Back in 1943, Richard Rogers and Oscar Hammerstein opened their first musical collaboration, OKLAHOMA. The show was the first to integrate songs into a plot which changed the scene of theater; much like HAMILTON is doing today. OKLAHOMA takes place in 1903 on the plains. Curly is smitten with Laurey and is trying to convince her to attend the box social with him. Meanwhile, Ado Annie is torn between two men: a cowboy and a foreign peddler. Both women struggle to know what they want.
I’ve mentioned before that I grew up doing musical theater with my siblings. OKLAHOMA is actually one we participated in together and I played Aunt Eller. Yes, that is the older character which I happened to always be cast as! Anyways, I have a soft spot for the show due to being in it as well as the love for the catchy tunes and fun characters.

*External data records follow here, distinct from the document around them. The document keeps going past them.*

["O", 0.4372, 0.2023, 0.8617], ["O", 0.3197, 0.6783, 0.9609], ["Ti", 0.5018, 0.194, 0.9327], ["Ga", 0.0638, 0.1386, 0.8179], ["O", 0.6794, 0.3275, 0.6788], ["Ti", 0.7714, 0.9757, 0.8339], ["Ti", 0.0613, 0.378, 0.87], ["Ti", 0.2761, 0.4864, 0.8107], ["O", 0.9938, 0.987, 0.9597], ["O", 0.6676, 0.4795, 0.7912], ["O", 0.6889, 0.7113, 0.7788], ["O", 0.189, 0.2636, 0.7898], ["O", 0.6144, 0.9754, 0.8526], ["O", 0.3401, 0.3738, 0.7342], ["O", 0.189, 0.0359, 0.7286], ["O", 0.2659, 0.8196, 0.7266], ["Ti", 0.29, 0.2377, 0.8696], ["O", 0.4578, 0.5173, 0.7981], ["Ti", 0.4648, 0.8643, 0.8196], ["O", 0.5185, 0.5051, 0.9625], ["O", 0.9364, 0.1573, 0.8438], ["O", 0.899, 0.4301, 0.7943], ["Ti", 0.1644, 0.5108, 0.939], ["Ti", 0.5335, 0.4859, 0.7605], ["O", 0.8176, 0.5813, 0.8388], ["Ti", 0.3265, 0.0006, 0.7026], ["O", 0.6522, 0.9383, 0.7967], ["O", 0.6782, 0.5123, 0.729], ["O", 0.4866, 0.9985, 0.9609], ["O", 0.5632, 0.4969, 0.8546], ["O", 0.0099, 0.5019, 0.6746], ["O", 0.0858, 0.7677, 0.8497], ["Ti", 0.0254, 0.6941, 0.8923], ["O", 0.8214, 0.6684, 0.6759], ["Ga", 0.6639, 0.9914, 0.6951], ["Ga", 0.3145, 0.8496, 0.9406], ["O", 0.3385, 0.1401, 0.6752], ["O", 0.1703, 0.3414, 0.6754], ["O", 0.2018, 0.986, 0.7881], ["O", 0.5819, 0.1345, 0.8068], ["O", 0.9184, 0.2874, 0.8998], ["O", 0.5256, 0.6382, 0.7272], ["O", 0.744, 0.7996, 0.8395], ["Ti", 0.0129, 0.3078, 0.7043], ["O", 0.6851, 0.695, 0.9136], ["O", 0.2319, 0.3523, 0.8495], ["Ti", 0.764, 0.8909, 0.7666], ["O", 0.6431, 0.3115, 0.9618], ["O", 0.9015, 0.3556, 0.7292], ["O", 0.4583, 0.0744, 0.7324], ["Ti", 0.6657, 0.6114, 0.8215], ["O", 0.8088, 0.9987, 0.9071], ["Ga", 0.2035, 0.9422, 0.8299], ["Ti", 0.7803, 0.1386, 0.9202], ["O", 0.5019, 0.9917, 0.6766], ["O", 0.3769, 0.6792, 0.827], ["O", 0.1709, 0.4996, 0.7199], ["O", 0.1752, 0.7017, 0.9142], ["Ti", 0.6696, 0.5502, 0.9349], ["O", 0.0109, 0.5004, 0.9611], ["O", 0.2021, 0.5133, 0.7755], ["Ti", 0.0357, 0.5057, 0.7615], ["O", 0.4855, 0.5061, 0.6751], ["O", 0.3391, 0.1665, 0.9611], ["O", 0.8226, 0.6629, 0.9626], ["O", 0.3288, 0.0099, 0.9165], ["O", 0.1001, 0.4668, 0.8295], ["Ti", 0.5541, 0.1222, 0.8568], ["O", 0.3245, 0.6541, 0.6764], ["O", 0.8256, 0.5581, 0.903], ["O", 0.9111, 0.9937, 0.7941], ["Ga", 0.6982, 0.3284, 0.7978], ["O", 0.0224, 0.1757, 0.728], ["Ti", 0.5719, 0.0619, 0.7636], ["O", 0.1581, 0.076, 0.8451], ["Ga", 0.706, 0.682, 0.7053], ["O", 0.6679, 0.8349, 0.6764], ["O", 0.6757, 0.2602, 0.7556], ["O", 0.8396, 0.8552, 0.7289], ["Ga", 0.8075, 0.8663, 0.9346], ["O", 0.3727, 0.9487, 0.8423], ["Ti", 0.0018, 0.5781, 0.8278], ["Ti", 0.2651, 0.1998, 0.7589], ["O", 0.2035, 0.1721, 0.9063], ["O", 0.6087, 0.1382, 0.9027], ["Ga", 0.7361, 0.3783, 0.7191], ["O", 0.1807, 0.8265, 0.6745], ["O", 0.8349, 0.1588, 0.6772], ["O", 0.4039, 0.8879, 0.7803], ["O", 0.0168, 0.6232, 0.7322], ["Ga", 0.2201, 0.8457, 0.7668], ["Ti", 0.6927, 0.4498, 0.8713], ["Ti", 0.1603, 0.0129, 0.9312], ["O", 0.1965, 0.4703, 0.8994], ["Ga", 0.0125, 0.0058, 0.7139], ["O", 0.6718, 0.9889, 0.7377], ["Ti", 0.3616, 0.516, 0.7048], ["Ti", 0.1478, 0.6548, 0.7011], ["O", 0.9964, 0.5211, 0.87], ["O", 0.0035, 0.997, 0.6734], ["O", 0.5549, 0.364, 0.9102], ["O", 0.0996, 0.6826, 0.7904], ["O", 0.175, 0.3711, 0.9615], ["O", 0.1687, 0.8579, 0.9635]]}, "definitions": "The barrier for holes is the channel's valence edge less the insulator's, and that for electrons is the insulator's conduction edge less the channel's. By our own rule, the glass's valence edge passes over one filled level for every 20 anions, which in oxides usually puts it 0.2 to 0.7 eV under the highest, and with nitrogen can put it further. Its conduction edge passes over up to as many empty levels that are spread over fewer than ten atoms.", "run_times": ["r²SCAN and HSE06 on the channel's crystal (8 atoms): 8 s on 16 vCPUs (Intel Xeon).", "melt, quench and vibrations of the glass with PET-MAD, 6 runs (114 atoms): 1,503 to 3,183 s each on 4 vCPUs (AMD EPYC, Intel Xeon).", "r²SCAN relaxation of the glass in the DFT code, 6 runs (114 atoms): 190 to 636 s each on 16 vCPUs (AMD EPYC).", "levels of the glass in the DFT code, once with HSE06 and twice with dielectric-dependent PBE0, 6 runs (114 atoms): 344 to 808 s each on 16 vCPUs (AMD EPYC).", "melt and quench of the insulator on the channel with PET-MAD, 10 runs (277 atoms): 732 to 2,500 s each on 16 vCPUs (AMD EPYC, Intel Xeon).", "r²SCAN relaxation of the stack in the DFT code, 10 runs (373 atoms): 135 to 520 s each on 16 vCPUs (AMD EPYC, Intel Xeon)."]}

0.983, 0.4586, 0.4305], ["Ga", 0.2724, 0.7723, 0.4359], ["Ga", 0.4771, 0.9559, 0.4376], ["Ga", 0.7587, 0.279, 0.4379], ["Ga", 0.5262, 0.5223, 0.4295], ["Ga", 0.7371, 0.7392, 0.431], ["As", 0.1114, 0.3743, 0.3817], ["Sb", 0.3867, 0.1093, 0.3884], ["As", 0.1275, 0.8895, 0.3991], ["Sb", 0.3739, 0.6281, 0.3895], ["As", 0.6314, 0.3805, 0.391], ["Sb", 0.878, 0.1264, 0.3983], ["As", 0.6214, 0.8703, 0.3917], ["Sb", 0.8822, 0.6213, 0.3911], ["Ga", 0.9956, 0.2379, 0.3454], ["Ga", 0.2385, 0.9949, 0.3481], ["Ga", 0.0163, 0.7586, 0.351], ["Ga", 0.2416, 0.5033, 0.3459], ["Ga", 0.5125, 0.2504, 0.3482], ["Ga", 0.7427, 0.0001, 0.3505], ["Ga", 0.51, 0.7487, 0.3465], ["Ga", 0.7444, 0.5038, 0.3468], ["As", 0.125, 0.125, 0.3042], ["Sb", 0.375, 0.375, 0.3042], ["As", 0.125, 0.625, 0.3042], ["Sb", 0.375, 0.875, 0.3042], ["As", 0.625, 0.125, 0.3042], ["Sb", 0.875, 0.375, 0.3042], ["As", 0.625, 0.625, 0.3042], ["Sb", 0.875, 0.875, 0.3042], ["Ga", 0.0087, 0.0, 0.2607], ["Ga", 0.2413, 0.25, 0.2607], ["Ga", 0.0087, 0.5, 0.2607], ["Ga", 0.2413, 0.75, 0.2607], ["Ga", 0.5087, 0.0, 0.2607], ["Ga", 0.7413, 0.25, 0.2607], ["Ga", 0.5087, 0.5, 0.2607], ["Ga", 0.7413, 0.75, 0.2607], ["As", 0.125, 0.375, 0.2173], ["Sb", 0.375, 0.125, 0.2173], ["As", 0.125, 0.875, 0.2173], ["Sb", 0.375, 0.625, 0.2173], ["As", 0.625, 0.375, 0.2173], ["Sb", 0.875, 0.125, 0.2173], ["As", 0.625, 0.875, 0.2173], ["Sb", 0.875, 0.625, 0.2173], ["Ga", 0.0087, 0.25, 0.1738], ["Ga", 0.2413, 0.0, 0.1738], ["Ga", 0.0087, 0.75, 0.1738], ["Ga", 0.2413, 0.5, 0.1738], ["Ga", 0.5087, 0.25, 0.1738], ["Ga", 0.7413, 0.0, 0.1738], ["Ga", 0.5087, 0.75, 0.1738], ["Ga", 0.7413, 0.5, 0.1738], ["As", 0.125, 0.125, 0.1304], ["Sb", 0.375, 0.375, 0.1304], ["As", 0.125, 0.625, 0.1304], ["Sb", 0.375, 0.875, 0.1304], ["As", 0.625, 0.125, 0.1304], ["Sb", 0.875, 0.375, 0.1304], ["As", 0.625, 0.625, 0.1304], ["Sb", 0.875, 0.875, 0.1304], ["Ga", 0.0044, 0.0028, 0.0858], ["Ga", 0.2441, 0.2445, 0.0865], ["Ga", 0.0081, 0.5064, 0.089], ["Ga", 0.2435, 0.7473, 0.0874], ["Ga", 0.506, 0.0107, 0.0848], ["Ga", 0.7364, 0.2428, 0.0858], ["Ga", 0.5093, 0.5026, 0.0874], ["Ga", 0.7423, 0.7472, 0.0873], ["As", 0.1212, 0.375, 0.0485], ["Sb", 0.3811, 0.1456, 0.0351], ["As", 0.1317, 0.8744, 0.0441], ["Sb", 0.3668, 0.615, 0.0415], ["As", 0.612, 0.3734, 0.0438], ["Sb", 0.8522, 0.1025, 0.04], ["As", 0.6194, 0.8708, 0.0466], ["Sb", 0.8898, 0.637, 0.044], ["Ga", 0.9654, 0.2773, 0.0167], ["Ga", 0.2604, 0.9848, 0.0019], ["Ga", 0.0546, 0.7277, 0.9994], ["Ga", 0.2225, 0.4922, 0.9994], ["Ga", 0.4564, 0.329, 0.9888], ["Ga", 0.714, 0.9578, 0.9882], ["Ga", 0.4798, 0.7698, 0.0052], ["Ga", 0.7561, 0.4886, 0.0131], ["O", 0.6197, 0.5555, 0.9157], ["O", 0.8692, 0.6172, 0.9376], ["O", 0.2704, 0.2848, 0.7715], ["Ta", 0.6918, 0.4943, 0.7212], ["Ta", 0.2951, 0.9247, 0.8524], ["N", 0.9621, 0.3646, 0.5565], ["Ta", 0.5783, 0.1075, 0.8601], ["Ta", 0.5162, 0.3962, 0.5824], ["N", 0.9543, 0.061, 0.8232], ["Ta", 0.5595, 0.1591, 0.5087], ["O", 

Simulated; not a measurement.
{"fragment": "Rh(EtCp)(cod)", "formula": "RhC15H21", "covered_by": "(EtCp)*, 2 in the cell, or 1.3 a nm²", "abbreviations": {"EtCp": "ethylcyclopentadienyl, C7H9", "cod": "1,5-cyclooctadiene, C8H12"}, "face": "Rh(111)", "about": "Part of a network of reactions for the thermal atomic layer deposition of Rh on itself. The slab was cut from the crystal at rev-vdW-DF2's lattice (a = 3.811 Å), and is 6.6 Å thick, with its lowest 50% of atoms held. In rev-vdW-DF2's tests of this slab with Cl, CO and an adatom, a finer k-mesh than the energies' moved an energy of adsorption by up to 0.01 eV (0.6%), a wider cell (where the site was the same) by 0.04 eV (2.1%), and more held layers by 0.06 eV (3.0%), where the percentages are of those energies' mean size. The clean slab has no moment in rev-vdW-DF2, but r²SCAN+rVV10 has a magnetic state that is 3 meV an atom lower, which isn't used.", "method": "Plane-wave PAW DFT in our DFT code. rev-vdW-DF2 made the structures and vibrations, from starts that learned potentials proposed, and r²SCAN+rVV10, optB88-vdW and RPBE are single points on those structures. optB88-vdW is close kin to rev-vdW-DF2, so their agreement shows little. RPBE has no dispersion, so it binds large fragments too weakly, to the slab and to each other. A star marks what is adsorbed. Energies are electronic, with no zero-point energy unless they say so. PET-MAD ran with D3 dispersion. The slab is Rh100, with its lowest 50 atoms held, in a cell of 1.57 nm² by 32.5 Å, with a dipole correction. Its k-mesh is 2×2 shifted for structures and 3×3 for energies, which are extrapolated from a Gaussian smearing of 0.2 eV. Each energy had a search for lower electronic states. rev-vdW-DF2's also tested for a magnet, and the other methods have spin only where it found one. In a bond or a structure the slab's atoms are marked (s) and the layer's (l), and z is from the slab's highest atom under the layer alone. Atoms count as bonded within 1.22 times the sum of their covalent radii plus 0.1 Å, and hollows of different stacking aren't told apart. The layer's copies are spectators, and whatever the equation names is added to them. Every structure has that same count, which stay whole on the slab but are arranged anew, and its energy is taken against the layer alone, as its own search arranged it, which needn't be the lowest way. What is added can squeeze the spectators into the rest of a small cell, which can cost more than on a wide face at this coverage. Only a metal atom that is added, bare or in a complex, may bond to spectators, and not if one of its ligands is their like. Any other bond to one counts as another species, and so as another step. Whether such a layer would form, or last at a process's temperature, isn't tested here.", "the_layer_alone_in_rev-vdW-DF2": {"copies_by_their_bonds": {"C to 1 Rh (×5)": 2}}, "known_errors": ["Against 9 binding energies of H, O and small molecules on Ru, Rh and Ir, derived from measurements, the mean absolute error was 0.33 eV (29% of the mean size) in rev-vdW-DF2, 0.49 (43%) in r²SCAN+rVV10, 0.33 (29%) in optB88-vdW and 0.29 (25%) in RPBE. In rev-vdW-DF2, all of them were too strong. RPBE's error is mostly that of NH₃ and two alkanes, which it binds too weakly or not at all. In rev-vdW-DF2, 7 differences between them of over 0.2 eV (0.61 on average) were 25% off, and 100% had the right sign. So rev-vdW-DF2 missed our pass mark (0.2 eV and 25%, with differences under 50% off and 85% right in sign). Trends between faces are barely tested. No measured case had a halogen, a precursor or a large ligand, or was on Mo or a compound.", "In all 26 whole reactions that were checked against tabulated enthalpies (of metal halides, carbonyls and RuO₄), all four methods put the way from the gaseous precursor to the film too far uphill, by a mean 1.6 to 1.9 eV a molecule (47% to 57% of the mean size). Their spread doesn't show this error, and how it's shared among the steps is unknown.", "That check is of clean faces. Among spectators only two values were checked, water's binding among O on Ru and CO's barrier to burning among O on Rh (with 0.44 of a layer, against the measured 0.5), and the mean absolute error was 0.18 eV (20% of the mean size) in rev-vdW-DF2, 0.33 (37%) in r²SCAN+rVV10, 0.18 (21%) in optB88-vdW and 0.27 (30%) in RPBE. These are too few for a pass.", "A lower arrangement may exist. For 28 of 280 early fragments on covered faces, a saddle's descent lay over 0.07 eV below the search's state: for two large precursors by about 1 eV, or a third of their binding, and otherwise by up to 0.4 eV.", "Of 161 random states and tops on covered faces, a search twice as long from another seed found one lower by over 0.1 eV for 29 (18%), by 1.12 eV at most, and only a higher one for 25. It found one for 1 of the 2 that had none.", "In 14 random cases with no spin in the narrower cells, VASP's r²SCAN+rVV10 gave the saddles' heights over their two ends within 0.008 eV of this program's on average (1.0% of their mean size), and 0.04 eV at worst."], "search": "The learned potential PET-MAD relaxed 56 starts, and then 32 changes to the lowest. The starts brought the free molecule down onto the layer or into a hole in it, or took its poses from the clean face, so a lower form may lie behind a barrier. Another learned potential relaxed the lowest again. DFT relaxed 5 of the proposed structures.", "reaction": "Rh(EtCp)(cod)(g) → Rh(EtCp)(cod)*", "its_energy_eV": {"covered": {"rev-vdW-DF2": -1.28, "r²SCAN+rVV10": -1.59, "optB88-vdW": -1.48, "RPBE": 0.51, "range": "2.10 eV, 173% of their mean size (0.31 eV without RPBE)", "signs": "differ"}, "clean": {"rev-vdW-DF2": -1.56, "r²SCAN+rVV10": -1.96, "optB88-vdW": -1.63, "RPBE": 0.37}}, "rise_from_the_clean_face_eV": {"rev-vdW-DF2": 0.28, "r²SCAN+rVV10": 0.37, "optB88-vdW": 0.14, "RPBE": 0.14, "range": "0.23 eV, 99% of their mean size (0.23 eV without RPBE)", "signs": "agree"}, "in_rev-vdW-DF2": {"bonded": "C to 1 Rh (×2)", "bonded_on_the_clean_face": "C to 1 Rh (×2)", "bonds_to_the_slab_Å": {"C12–Rh(s)": [2.27], "C14–Rh(s)": [2.25]}, "own_bonds_Å": {"C2–C6": 1.52, "Rh1–C9": 2.25, "C6–C9": 1.5, "Rh1–C10": 2.24, "C9–C10": 1.44, "Rh1–C12": 2.39, "C10–C12": 1.47, "Rh1–C14": 2.4, "C12–C14": 1.46, "Rh1–C16": 2.21, "C9–C16": 1.44, "C14–C16": 1.47, "Rh1–C18": 2.14, "Rh1–C20": 2.13, "C18–C20": 1.42, "C20–C22": 1.51, "C22–C25": 1.54, "Rh1–C28": 2.14, "C25–C28": 1.52, "Rh1–C30": 2.12, "C28–C30": 1.42, "C30–C32": 1.51, "C18–C35": 1.52, "C32–C35": 1.54}, "bader_charge_e": 0.02, "bader_charges_e": {"Rh1": 0.47, "C2": 0.02, "C6": 0.06, "C9": -0.06, "C10": -0.14, "C12": -0.13, "C14": -0.12, "C16": -0.14, "C18": -0.08, "C20": -0.09, "C22": 0.06, "C25": 0.06, "C28": -0.09, "C30": -0.07, "C32": 0.06, "C35": 0.06}, "work_function_eV": {"the_layer_alone": 4.13, "with_it": 3.68}, "wavenumbers_cm-1": "25 31 43 50 58 69 74 89 130 155 164 172 183 223 241 257 277 293 301 332 353 375 381 424 453 472 493 506 536 565 608 672 682 743 749 761 764 772 794 799 806 820 846 848 855 874 884 937 956 958 960 974 979 983 991 1021 1042 1044 1059 1071 1138 1150 1158 1169 1190 1197 1213 1218 1223 1272 1281 1285 1286 1301 1313 1314 1339 1348 1349 1354 1376 1417 1424 1427 1437 1439 1444 1445 1451 1466 2640 2886 2889 2910 2934 2940 2946 2951 2951 2976 2978 2985 2991 2998 3004 3018 3023 3061 3082 3107 3112", "to_the_nearest_spectators_Å": ["H29–H(l) 2.57", "H15–H(l) 2.59"], "structure_Å": "Rh1 0.00 0.00 4.30; C2 -2.43 2.97 3.48; H3 -1.84 2.99 4.41; H4 -3.39 3.46 3.66; H5 -1.89 3.57 2.72; C6 -2.64 1.54 2.98; H7 -3.26 0.96 3.69; H8 -3.24 1.58 2.03; C9 -1.38 0.78 2.70; C10 -0.06 1.32 2.49; H11 0.22 2.37 2.54; C12 0.84 0.24 2.07; H13 1.93 0.30 2.17; C14 0.08 -1.00 2.12; H15 0.52 -1.99 2.26; C16 -1.26 -0.65 2.59; H17 -2.08 -1.35 2.71; C18 0.57 1.35 5.86; H19 0.44 2.37 5.48; C20 1.71 0.64 5.40; H21 2.38 1.18 4.71; C22 2.35 -0.53 6.11; H23 3.05 -1.00 5.41; H24 2.97 -0.18 6.96; C25 1.32 -1.58 6.58; H26 1.81 -2.57 6.61; H27 1.00 -1.37 7.61; C28 0.12 -1.64 5.66; H29 0.02 -2.57 5.07; C30 -1.08 -0.91 5.87; H31 -2.01 -1.34 5.47; C32 -1.30 0.07 7.00; H33 -2.21 0.65 6.77; H34 -1.51 -0.46 7.95; C35 -0.13 1.05 7.18; H36 0.61 0.66 7.90; H37 -0.50 1.99 7.61; Rh(s) 0.54 -0.54 -0.04; H(l) -2.14 -3.94 4.92; H(l) 2.35 -3.82 2.27"}, "run_times": ["a search for a fragment's layers with the learned potential PET-MAD (196 atoms): 5,414 s on 16 vCPUs (AMD EPYC).", "anneals by molecular dynamics, and relaxations with a learned potential, and not DFT (132 atoms): 115 s on one shared H100.", "relaxations with a learned potential, and not DFT, 2 runs (132 to 169 atoms): 2 to 3 s each on one shared H100.", "rev-vdW-DF2 relaxation of a slab in our DFT code, 9 runs (132 to 169 atoms): 278 to 2,704 s each on 16 vCPUs (AMD EPYC, Intel Xeon).", "rev-vdW-DF2 single point on a slab in our DFT code, with a search for lower electronic states, 2 runs (132 atoms): 92 to 1,802 s each on 16 vCPUs (AMD EPYC).", "a search for a fragment's poses with the learned potential PET-MAD (137 atoms): 1,999 s on 16 vCPUs (Intel Xeon).", "a search for a fragment's poses among spectators with the learned potential PET-MAD (169 atoms): 812 s on 16 vCPUs (Intel Xeon).", "a run of our DFT code that needed more memory, 3 runs (132 to 169 atoms): 316 to 595 s each on 16 vCPUs (AMD EPYC, Intel Xeon).", "rev-vdW-DF2 single point on a slab in our DFT code, with a search for lower electronic states, 3 runs (132 to 169 atoms): 555 to 1,305 s each on 32 vCPUs (AMD EPYC).", "r²SCAN+rVV10 single point on a slab in our DFT code, with a search for lower electronic states, 2 runs (132 to 169 atoms): 489 to 579 s each on 16 vCPUs (AMD EPYC).", "optB88-vdW single point on a slab in our DFT code, with a search for lower electronic states, 2 runs (132 to 169 atoms): 162 to 240 s each on 16 vCPUs (AMD EPYC).", "RPBE single point on a slab in our DFT code, with a search for lower electronic states, 2 runs (132 to 169 atoms): 130 to 186 s each on 16 vCPUs (AMD EPYC, Intel Xeon).", "rev-vdW-DF2 force constants of an adsorbate by finite differences in our DFT code, 7 runs (169 atoms): 1,407 to 3,424 s each on 16 vCPUs (AMD EPYC, Intel Xeon)."]}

New Village Arts did a scaled down version to fit the personality and space of the theater. The costumes and set were simple and fine. However, I prefer a more boisterous cast for this particular musical. The shining moment for me was the duet between Curly and Jud on “Pore Jud is Daid”. Their voices together were impeccable.
My take on the show was it was good but overall nothing to write home about. I was not overly impressed by the casting but didn’t have distain either. Ado Annie played by Alexandra Slade had a very pretty voice. That’s not what I wanted to hear though. That role is so fun and she is supposed to be more ditzy and silly. On the other hand, Jillian Porter who played Vivian stood out to me. In the ensemble she was captivating without pulling too much attention; something you always hope for.
I know people may not agree with me because from what I heard the reviews of the show were fantastic (I do not read reviews before seeing shows). However, this version of the show wasn’t my favorite. That’s my two cents. Take it or leave it.